Public housing developments also tend to be much less connected. Cities thrive when they can create an interaction zone. You go back to when everyone lived in towns that were trading with one another. If every town is making the same things, then there’s nothing to trade. The zone of difference between different places is what leads to trade and interactions. If there’s something different happening two blocks over, you go. So the sameness, and the huge space within the sameness, of these towers in the park, created disconnection.
But they were also all rented only to low-income people. In the 1930s, when the federal government began to think about building public housing, they looked to the German model, which was mixed-income housing with a very middle-income character to it. And groups of realtors and mortgage brokers got together and said “If we allow the government to build public housing for middle class people, they won’t want to buy suburban homes, and they’ll reduce our market.” So they lobbied aggressively for almost 20 years to make sure that only the lowest-income people were served by public housing. That created a really unhealthy monoculture.
Are there communities in the Hudson Valley you consider “well tempered”?
The Hudson Valley is blessed by a fantastic train line, the Metro-North. That has created town center clusters. Many of the rest of America’s suburbs are struggling to reorganize themselves around town centers, whereas we are blessed to already have town centers. We’re also seeing up and down the Hudson River, towns have continually adapted while maintaining their historic character.
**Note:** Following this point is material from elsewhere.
First-principles data

According to r²SCAN+rVV10, Ag in an interstitial position (Ag_{i}) in 2H-WSe2 (P63/mmc, hexagonal) has a shortest Ag–Se bond length, q = +1 of 2.63 Å and a shortest Ag–Se bond length, q = 0 of 2.63 Å.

You see many of the characteristics that we think are good, and then they often have a good chunk of preserved lands around them. The Hudson River town is a pretty good model. They could use more affordable housing and more density. That would provide more customers for local businesses, and more people off the roads because they’re walking to shops and the train stations. Which would take some pressure off the less-urban areas.
You are a jazz fan. How do cities learn to improvise?
Wynton Marsalis said jazz is a reflection of American democracy, because it has an organizing form that everyone has to attend to while allowing individual freedoms. But the freedom works best when everyone is acknowledging and respecting the form. We live in a dynamically changing world which is only going to be changing more rapidly in the coming decades. We need systems that are adaptable. What I find interesting is that there’s been a tremendous movement across America for towns and cities to commit to climate action plans that take them to 2050. They say “Our goal is to reduce our climate impacts by 80 percent by 2050.”
That’s a very laudable goal. But then if you ask about a school excellence plan, an affordable housing plan, an open-space preservation plan that takes us through 2050, you find that they don’t plan that far out if they’re even planning at all. Setting big aspirations for what we want our communities to be in the longer term helps us figure out where we’re going. Then circumstances continually require change.